Cross-border personal injury: The impact of raised speed limits
A professor at the University of British Columbia researched the effect of increased speed limits on Canadian highways. The outcome of the research led to the British Columbia government lowering the speed limit on 570 kilometres of the 1,300-kilometre section of a road that had been raised by 10 km/h in 2014. The professor determined that the 10 km/h increase did not necessarily lead to more accidents, but it did lead to more severe injuries when accidents occurred. If American citizens were involved in any of those accidents, they could have a need for a cross-border personal injury claim.
According to the researcher, by increasing the speed limit, authorities aimed to improve road safety by limiting the disparity between fast and slow vehicles. They assumed that drivers who exceed the existing limit would continue driving at the same speed and slower drivers would drive a bit faster. Sadly, instead of improving safety, the opposite happened.
Based on the study, it was determined that the 10 km/hr increase in the speed limit brought about a rise of over 20% in the number of crash-related fatalities. The professor explained that drivers are inclined to make more driving errors when they travel at higher speeds. Although the number of accidents did not show a significant increase, it was the findings that more severe injuries resulted from the accidents that led to the concern and the subsequent lowering of the speed limit.
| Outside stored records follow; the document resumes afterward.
Approximate values from a learned model for possibly hypothetical materials (not simulated directly):

* Ba4 Ca1 Nb2 O12 Sn1 [R3̄m, #166], interstitial barium diffusion, ion charge: 1, path: the easiest: ML-HSE06 on a learned potential's paths migration barrier 0.54 eV
* 1L-GeSe/TiTe₂ interface: ML-r2SCAN+rVV10 unrelaxed work of separation 0.33 J/m²
* strontium tetraborate (SrB₄O₇) [Pmn2₁, #31], (111) slab, from the bulk band edges: ML-r2SCAN ionization potential 6.76 eV
* MgHgBe2Se4 [I-42m]: ML-r2SCAN+rVV10 mean linear thermal expansion at 300 K 7.1 ppm/K
* NaBa2C6S2 [P-3m1]: ML-r2SCAN mean linear thermal expansion at 300 K 15.1 ppm/K
* Cu3 Eu2 Rh6 Y8(010) [C2/c, #15]: ML-r2SCAN work function 2.95 eV
* Cl37 Cs28 Cu2 I1 Tl8 [Immm, #71]: ML-r2SCAN+rVV10 electron effective mass 1.20 m_e
* As14 Sr9 Te3 [I2₁3, #199]: ML-r2SCAN+rVV10 shear modulus 20.5 GPa
* amorphous Ga6S94: ML-r2SCAN+rVV10 (remark: a learned potential made the glass) density 2.14 g/cm³
* non-crystalline Si–C–O–H (11 at.% Si, 67 at.% C, 11 at.% O and 11 at.% H, density 3.156 g/cm³): ML-r2SCAN+rVV10 (remark: a learned potential made the glass) Young's modulus 455 GPa
* Ga3 In1 P4 [P4̄3m, #215], substitutional aluminum impurity at the indium site (Al_In): ML-DD-RSH-CAM (remark: further charges may be stable) transition level above valence band (0/-1) 2.14 eV
* C₁₁H₂₀N₂O [P2₁, #4]: ML-r2SCAN+rVV10 formation energy -0.18 eV/atom
* Hf2 Ni6 Ru1 Ti6 [P4/mbm, #127]: ML-r2SCAN shear modulus 57 GPa
* non-crystalline AlHfLaZrOx (Al:Hf:La:Zr = 45:29:14:12): ML-r2SCAN+rVV10 (remark: a learned potential made the glass) density 6.04 g/cm³
* InₓAl₁₋ₓAs (x = 0.5625)/In₀.₀₆₂₅Al₀.₉₃₇₅As₀.₂₅Sb₀.₇₅ heterostructure grown on In₀.₃₇₅Al₀.₆₂₅Sb(001): ML-HSE06 + spin-orbit coupling (remark: this method failed a lab check) hole barrier from the first layer into the second -0.14 eV
* Al alloyed with Cl (T = 750 K): ML-r2SCAN free energy of segregation to grain boundaries -1.40 eV
* johnbaumite (Ca₅(AsO₄)₃(OH)) [P6₃, #173]: ML-r2SCANh static dielectric constant 10.4
* Np1 Ti1(211) [Fm3̄m, #225]: ML-PBEsol surface energy 1.96 J/m2
* YNb deposited on a-SiO₂: ML-r2SCAN (remark: a learned potential made the glass) unrelaxed work of separation 2.91 J/m²
* copper(II) selenide (CuSe) [P6₃mc, #186]: ML-HSE06 formation energy -0.22 eV/atom
* Fe1 Mg2 Mn2 Zn4 [Cmcm, #63]: ML-r2SCAN, quasi-harmonic to first order mean linear thermal expansion at 300 K by r2SCAN 18.7 10⁻⁶/K
* mercury(II) tellurite (HgTeO₃) [P1̄, #2]: ML-r2SCAN static dielectric constant 14.5
* Pr6 Zn5(310) [Immm, #71]: ML-r2SCAN surface energy 0.97 J/m2
* Na2 O12 Pt3 Sb2(0001) [P1̄, #2]: ML-r2SCAN+rVV10 ionization potential 5.47 eV
* F4̄3m InSb(100)/Pbca HfO₂(001) stack: ML-r2SCAN+rVV10 (remark: this method failed a lab check) work of separation 0.58 J/m²
* CoGa₃/SiGe(110) contact: ML-r2SCAN with HSE06 band edges (remark: this method failed a lab check) electron barrier 0.72 eV
* amorphous Sb75La25 oxide: ML-HSE06 (remark: a learned potential made the glass) estimated gap with tail states 3.86 eV
* Ba1 Ge2 Mn1 Pd1 W4(120) [Pnnm, #58]: ML-r2SCAN work function 3.58 eV
* Ca₀.₅Pb₀.₅Zr₀.₅Sn₀.₅O₃/LaScO₃ heterostructure grown on Ba₀.₅Sr₀.₅Zr₀.₅Ti₀.₅O₃(001): an ML model of a dielectric-dependent hybrid + spin-orbit coupling (remark: this method failed a lab check) hole barrier from the first layer into the second 0.85 eV
* silicon carbide (SiC) [P3m1, #156], substitutional titanium impurity at the silicon site (Ti_Si), in the growth environment that most promotes this defect: ML-r2SCAN with HSE06 band edges (remark: further charges may be stable) formation energy with Fermi level in mid gap 2.27 eV
* Sc3NbMn8 [P1]: ML-r2SCAN shear modulus 65 GPa
* bilayer Nb2CuSe4: ML-r2SCAN+rVV10 (remark: this method failed a lab check) work of separation 0.402 J/m²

The researcher noted that, although it is often said that speed kills, it is actually driver error that kills. The impact on crash victims is even more severe if accidents occur to Americans travelling on this side of the border or British Columbia residents travelling in Washington state. Dealing with insurance and legal issues of both countries could be challenging, and having an experienced cross-border personal injury lawyer’s support and guidance could be invaluable.